### TASK STATEMENT
Line by line, restate the material exactly.

### DATA BLOCK
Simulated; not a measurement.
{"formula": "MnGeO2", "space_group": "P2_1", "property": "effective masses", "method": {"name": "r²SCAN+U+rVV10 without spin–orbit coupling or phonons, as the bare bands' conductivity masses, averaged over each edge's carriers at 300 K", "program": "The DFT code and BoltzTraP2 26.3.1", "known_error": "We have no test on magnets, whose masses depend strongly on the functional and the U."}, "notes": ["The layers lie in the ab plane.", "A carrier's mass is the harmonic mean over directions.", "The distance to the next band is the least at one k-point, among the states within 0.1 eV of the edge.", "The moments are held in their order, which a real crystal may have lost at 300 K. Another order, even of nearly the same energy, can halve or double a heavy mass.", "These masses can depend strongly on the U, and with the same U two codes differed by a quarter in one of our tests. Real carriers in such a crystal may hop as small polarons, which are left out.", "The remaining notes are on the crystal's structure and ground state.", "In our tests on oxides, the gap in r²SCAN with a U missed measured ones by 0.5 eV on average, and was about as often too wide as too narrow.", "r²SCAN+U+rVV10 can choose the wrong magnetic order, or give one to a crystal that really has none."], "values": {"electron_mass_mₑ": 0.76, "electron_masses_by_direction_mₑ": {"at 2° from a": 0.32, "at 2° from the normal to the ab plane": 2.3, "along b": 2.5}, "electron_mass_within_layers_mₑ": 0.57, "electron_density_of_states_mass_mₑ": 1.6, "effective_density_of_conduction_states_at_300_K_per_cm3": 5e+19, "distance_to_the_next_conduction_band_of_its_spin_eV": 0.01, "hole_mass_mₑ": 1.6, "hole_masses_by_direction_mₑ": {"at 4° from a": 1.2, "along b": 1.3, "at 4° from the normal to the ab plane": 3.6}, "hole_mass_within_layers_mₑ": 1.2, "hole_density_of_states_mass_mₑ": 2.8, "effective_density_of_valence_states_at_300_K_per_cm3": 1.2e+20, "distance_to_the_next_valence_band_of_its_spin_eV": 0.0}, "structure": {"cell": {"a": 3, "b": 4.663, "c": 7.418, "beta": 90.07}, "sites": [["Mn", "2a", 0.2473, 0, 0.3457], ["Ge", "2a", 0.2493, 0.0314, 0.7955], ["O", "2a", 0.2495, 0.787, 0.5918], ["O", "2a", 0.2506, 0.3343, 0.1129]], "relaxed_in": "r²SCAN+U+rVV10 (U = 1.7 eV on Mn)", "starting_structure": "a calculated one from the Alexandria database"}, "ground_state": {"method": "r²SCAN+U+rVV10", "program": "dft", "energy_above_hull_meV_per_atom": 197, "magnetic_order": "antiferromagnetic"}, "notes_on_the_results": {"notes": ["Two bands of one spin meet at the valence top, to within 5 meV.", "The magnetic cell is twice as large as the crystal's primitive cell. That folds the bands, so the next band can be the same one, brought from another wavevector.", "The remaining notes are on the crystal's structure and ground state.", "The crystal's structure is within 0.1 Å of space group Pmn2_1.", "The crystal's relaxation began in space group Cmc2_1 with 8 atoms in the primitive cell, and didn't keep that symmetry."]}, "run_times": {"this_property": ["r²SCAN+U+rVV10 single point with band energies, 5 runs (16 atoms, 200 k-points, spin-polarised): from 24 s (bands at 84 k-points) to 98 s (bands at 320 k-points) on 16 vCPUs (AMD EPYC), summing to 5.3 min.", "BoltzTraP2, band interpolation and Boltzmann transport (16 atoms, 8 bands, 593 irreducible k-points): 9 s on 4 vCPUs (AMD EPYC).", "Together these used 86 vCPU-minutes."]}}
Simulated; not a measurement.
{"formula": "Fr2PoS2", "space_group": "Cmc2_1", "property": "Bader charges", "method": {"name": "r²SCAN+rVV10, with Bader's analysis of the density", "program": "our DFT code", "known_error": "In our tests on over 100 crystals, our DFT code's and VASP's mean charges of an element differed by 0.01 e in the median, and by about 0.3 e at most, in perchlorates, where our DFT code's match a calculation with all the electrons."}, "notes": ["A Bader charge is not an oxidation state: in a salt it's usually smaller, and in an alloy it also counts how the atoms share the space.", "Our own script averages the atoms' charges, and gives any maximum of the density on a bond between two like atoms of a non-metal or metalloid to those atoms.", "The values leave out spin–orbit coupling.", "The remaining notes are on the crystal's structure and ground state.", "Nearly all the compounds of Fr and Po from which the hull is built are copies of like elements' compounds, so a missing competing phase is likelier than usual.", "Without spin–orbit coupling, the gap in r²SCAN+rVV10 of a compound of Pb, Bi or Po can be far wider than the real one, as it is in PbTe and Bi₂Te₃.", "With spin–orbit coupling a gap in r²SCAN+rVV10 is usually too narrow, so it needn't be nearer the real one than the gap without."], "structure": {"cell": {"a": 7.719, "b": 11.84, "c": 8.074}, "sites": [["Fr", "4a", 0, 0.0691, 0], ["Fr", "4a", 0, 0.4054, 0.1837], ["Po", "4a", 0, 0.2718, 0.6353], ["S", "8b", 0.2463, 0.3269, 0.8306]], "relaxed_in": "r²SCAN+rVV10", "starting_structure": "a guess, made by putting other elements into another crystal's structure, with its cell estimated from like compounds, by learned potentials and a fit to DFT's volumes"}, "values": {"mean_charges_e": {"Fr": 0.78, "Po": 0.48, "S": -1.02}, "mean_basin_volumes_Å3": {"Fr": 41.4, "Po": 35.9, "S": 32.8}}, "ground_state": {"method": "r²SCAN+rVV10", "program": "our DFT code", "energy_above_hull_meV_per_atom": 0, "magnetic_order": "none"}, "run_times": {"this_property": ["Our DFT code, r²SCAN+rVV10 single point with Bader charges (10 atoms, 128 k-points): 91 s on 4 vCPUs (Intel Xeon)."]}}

### TASK OUTPUT
Simulated; not a measurement.
{"formula": "MnGeO2", "space_group": "P2_1", "property": "effective masses", "method": {"name": "r²SCAN+U+rVV10 without spin–orbit coupling or phonons, as the bare bands' conductivity masses, averaged over each edge's carriers at 300 K", "program": "The DFT code and BoltzTraP2 26.3.1", "known_error": "We have no test on magnets, whose masses depend strongly on the functional and the U."}, "notes": ["The layers lie in the ab plane.", "A carrier's mass is the harmonic mean over directions.", "The distance to the next band is the least at one k-point, among the states within 0.1 eV of the edge.", "The moments are held in their order, which a real crystal may have lost at 300 K. Another order, even of nearly the same energy, can halve or double a heavy mass.", "These masses can depend strongly on the U, and with the same U two codes differed by a quarter in one of our tests. Real carriers in such a crystal may hop as small polarons, which are left out.", "The remaining notes are on the crystal's structure and ground state.", "In our tests on oxides, the gap in r²SCAN with a U missed measured ones by 0.5 eV on average, and was about as often too wide as too narrow.", "r²SCAN+U+rVV10 can choose the wrong magnetic order, or give one to a crystal that really has none."], "values": {"electron_mass_mₑ": 0.76, "electron_masses_by_direction_mₑ": {"at 2° from a": 0.32, "at 2° from the normal to the ab plane": 2.3, "along b": 2.5}, "electron_mass_within_layers_mₑ": 0.57, "electron_density_of_states_mass_mₑ": 1.6, "effective_density_of_conduction_states_at_300_K_per_cm3": 5e+19, "distance_to_the_next_conduction_band_of_its_spin_eV": 0.01, "hole_mass_mₑ": 1.6, "hole_masses_by_direction_mₑ": {"at 4° from a": 1.2, "along b": 1.3, "at 4° from the normal to the ab plane": 3.6}, "hole_mass_within_layers_mₑ": 1.2, "hole_density_of_states_mass_mₑ": 2.8, "effective_density_of_valence_states_at_300_K_per_cm3": 1.2e+20, "distance_to_the_next_valence_band_of_its_spin_eV": 0.0}, "structure": {"cell": {"a": 3, "b": 4.663, "c": 7.418, "beta": 90.07}, "sites": [["Mn", "2a", 0.2473, 0, 0.3457], ["Ge", "2a", 0.2493, 0.0314, 0.7955], ["O", "2a", 0.2495, 0.787, 0.5918], ["O", "2a", 0.2506, 0.3343, 0.1129]], "relaxed_in": "r²SCAN+U+rVV10 (U = 1.7 eV on Mn)", "starting_structure": "a calculated one from the Alexandria database"}, "ground_state": {"method": "r²SCAN+U+rVV10", "program": "dft", "energy_above_hull_meV_per_atom": 197, "magnetic_order": "antiferromagnetic"}, "notes_on_the_results": {"notes": ["Two bands of one spin meet at the valence top, to within 5 meV.", "The magnetic cell is twice as large as the crystal's primitive cell. That folds the bands, so the next band can be the same one, brought from another wavevector.", "The remaining notes are on the crystal's structure and ground state.", "The crystal's structure is within 0.1 Å of space group Pmn2_1.", "The crystal's relaxation began in space group Cmc2_1 with 8 atoms in the primitive cell, and didn't keep that symmetry."]}, "run_times": {"this_property": ["r²SCAN+U+rVV10 single point with band energies, 5 runs (16 atoms, 200 k-points, spin-polarised): from 24 s (bands at 84 k-points) to 98 s (bands at 320 k-points) on 16 vCPUs (AMD EPYC), summing to 5.3 min.", "BoltzTraP2, band interpolation and Boltzmann transport (16 atoms, 8 bands, 593 irreducible k-points): 9 s on 4 vCPUs (AMD EPYC).", "Together these used 86 vCPU-minutes."]}}
Simulated; not a measurement.
{"formula": "Fr2PoS2", "space_group": "Cmc2_1", "property": "Bader charges", "method": {"name": "r²SCAN+rVV10, with Bader's analysis of the density", "program": "our DFT code", "known_error": "In our tests on over 100 crystals, our DFT code's and VASP's mean charges of an element differed by 0.01 e in the median, and by about 0.3 e at most, in perchlorates, where our DFT code's match a calculation with all the electrons."}, "notes": ["A Bader charge is not an oxidation state: in a salt it's usually smaller, and in an alloy it also counts how the atoms share the space.", "Our own script averages the atoms' charges, and gives any maximum of the density on a bond between two like atoms of a non-metal or metalloid to those atoms.", "The values leave out spin–orbit coupling.", "The remaining notes are on the crystal's structure and ground state.", "Nearly all the compounds of Fr and Po from which the hull is built are copies of like elements' compounds, so a missing competing phase is likelier than usual.", "Without spin–orbit coupling, the gap in r²SCAN+rVV10 of a compound of Pb, Bi or Po can be far wider than the real one, as it is in PbTe and Bi₂Te₃.", "With spin–orbit coupling a gap in r²SCAN+rVV10 is usually too narrow, so it needn't be nearer the real one than the gap without."], "structure": {"cell": {"a": 7.719, "b": 11.84, "c": 8.074}, "sites": [["Fr", "4a", 0, 0.0691, 0], ["Fr", "4a", 0, 0.4054, 0.1837], ["Po", "4a", 0, 0.2718, 0.6353], ["S", "8b", 0.2463, 0.3269, 0.8306]], "relaxed_in": "r²SCAN+rVV10", "starting_structure": "a guess, made by putting other elements into another crystal's structure, with its cell estimated from like compounds, by learned potentials and a fit to DFT's volumes"}, "values": {"mean_charges_e": {"Fr": 0.78, "Po": 0.48, "S": -1.02}, "mean_basin_volumes_Å3": {"Fr": 41.4, "Po": 35.9, "S": 32.8}}, "ground_state": {"method": "r²SCAN+rVV10", "program": "our DFT code", "energy_above_hull_meV_per_atom": 0, "magnetic_order": "none"}, "run_times": {"this_property": ["Our DFT code, r²SCAN+rVV10 single point with Bader charges (10 atoms, 128 k-points): 91 s on 4 vCPUs (Intel Xeon)."]}}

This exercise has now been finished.